1) is there any way to access the current step size of a simulation done in Simulink when a variable-step integrator is used? I would like to use this inside an m function and not for debugging purposes, i.e. I cannot use something like strace.
2) is there any flag that changes value when simulink moves between the different stages of the loop iteration when variable-step integrators are used? In particular, can I find out whether Simulink computes the model outputs or tries to determine the next step-size?
Thanks
> 1) is there any way to access the current step size of a simulation done in Simulink when a variable-step integrator is used? I would like to use this inside an m function and not for debugging purposes, i.e. I cannot use something like strace.
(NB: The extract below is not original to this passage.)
Computed values

Ti3SSe3Te2 in P3m1 (on the lattice of Hf3SSe3Te2) was studied in r²SCAN+D3(BJ) (remark: doubtful: the average over energy may be far from the value at the Fermi level itself, and can even change the other way), where its density of states within about 0.2 eV of the Fermi energy equals 0.423 states/eV per atom.
Within PBEsol, Hf6InBi in Pm-3 is found to have a density of states within about 0.2 eV of the Fermi energy of 1.168 states/eV per atom.
IrCo2NiAl4 in R-3m was studied in r2SCAN, where its density of states within about 0.2 eV of the Fermi energy equals 0.226 states/eV per atom, its near-E_F spin polarization equals 27.23 % and its max. atomic spin moment m_s equals 0.937 μ_B.
Within PBEsol, TiAgPtAl in I-4m2 is found to have a density of states within about 0.2 eV of the Fermi energy of 0.438 states/eV per atom, a Fermi velocity averaged over the Fermi surface of 2.809 10⁵ m/s, a polycrystalline shear modulus in the Voigt-Reuss-Hill approximation of 33.30 GPa, a modulus of elasticity (Hill average) of 93.78 GPa and a ν (Hill average) of 0.408.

Feeding the clock block into a memory block then taking the difference will tell you what the step size currently being evaluated is.
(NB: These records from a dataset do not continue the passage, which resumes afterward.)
Simulation summary

r2SCAN run on Co5Ni2Al7 [C2/m] finished: lattice parameter a = 12.07 Å, lattice parameter b = 4.027 Å, lattice parameter c = 8.544 Å
LAK run on V2AlC MAX phase, Ge(C) defect, 1 out of 8 (remark: doubtful: it includes the strain energy of another functional's geometry) finished: ΔE_sub = 5.34 eV
MS-B86bl run on Nb5Ru3 [P4/mmm] (remark: doubtful: it includes the strain energy of another functional's geometry) finished: ΔH_f = -0.19 eV atom⁻¹
PBEsol run on ScNbAs [P4/nmm], Hf substituting for Sc, 1 in 8 finished: density of states within about 0.4 eV of the Fermi energy = 0.562 states/eV per atom
PET-OMat-S (machine-learned potential) run on Ba5P4 [Cmce], (001) surface, 4.2 Å film finished: surface energy = 0.41 J m⁻²
PBEsol run on Ti5MoCu2 [I4/mmm], Va(Ti)[0] defect (next to 2 Cu, 4 Mo and 8 Ti), relative to the pure elements, supercell of 32 atoms finished: defect formation energy = 1.47 eV
r2SCAN run on ScPtGa [P-6m2], Nb substituting for Sc, 1 in 12 (remark: doubtful: the cells may differ in a second way, such as a distortion that only some of them made, so their differences needn't come from the stated change) finished: density of states within about 0.4 eV of the Fermi energy = 0.504 states/eV per atom
rev-vdW-DF2 run on PtPd3Te4Se4 [Cm] finished: cell volume per atom = 22.4 A^3/atom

This could then be fed into your function as an input.
Of course that does you no good if you need to know the step size before any blocks get updated.
> 2) is there any flag that changes value when simulink moves between the different stages of the loop iteration when variable-step integrators are used? In particular, can I find out whether Simulink computes the model outputs or tries to determine the next step-size?
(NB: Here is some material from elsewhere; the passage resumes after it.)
Computed values

crystal; space group; system; functional; remark; surface energy [J/m2]
hafnium platinum selenide (Hf6PtSe2); P-62m; (10-10) facet, 19.2 Å film; PBEsol; -; 1.36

If you write an m-code S-Function rather than a straight MATLAB function (called from the MATLAB Function block) then yes, Simulink passes the block information on what it is currently doing (i.e. updating states, updating outputs, determining the next sample time).
However, that information is done on a block by block basis.
I don't believe there's a way to determine this information on a model wide basis.
Phil.
Phil,
you'll need an s-function - preferably a c-mex one - if you want to get hold of information related to the step-size management.
Check the simstruct content for the version you're running - see simstruct.h in <matlabroot>\simulink\include to get an idea of the whereabouts of parameters of interest.
Then the best way to familiarize yourself with the way the simulation works is to compile the s-function with extended debug info and run it, setp by step, in a debugger session.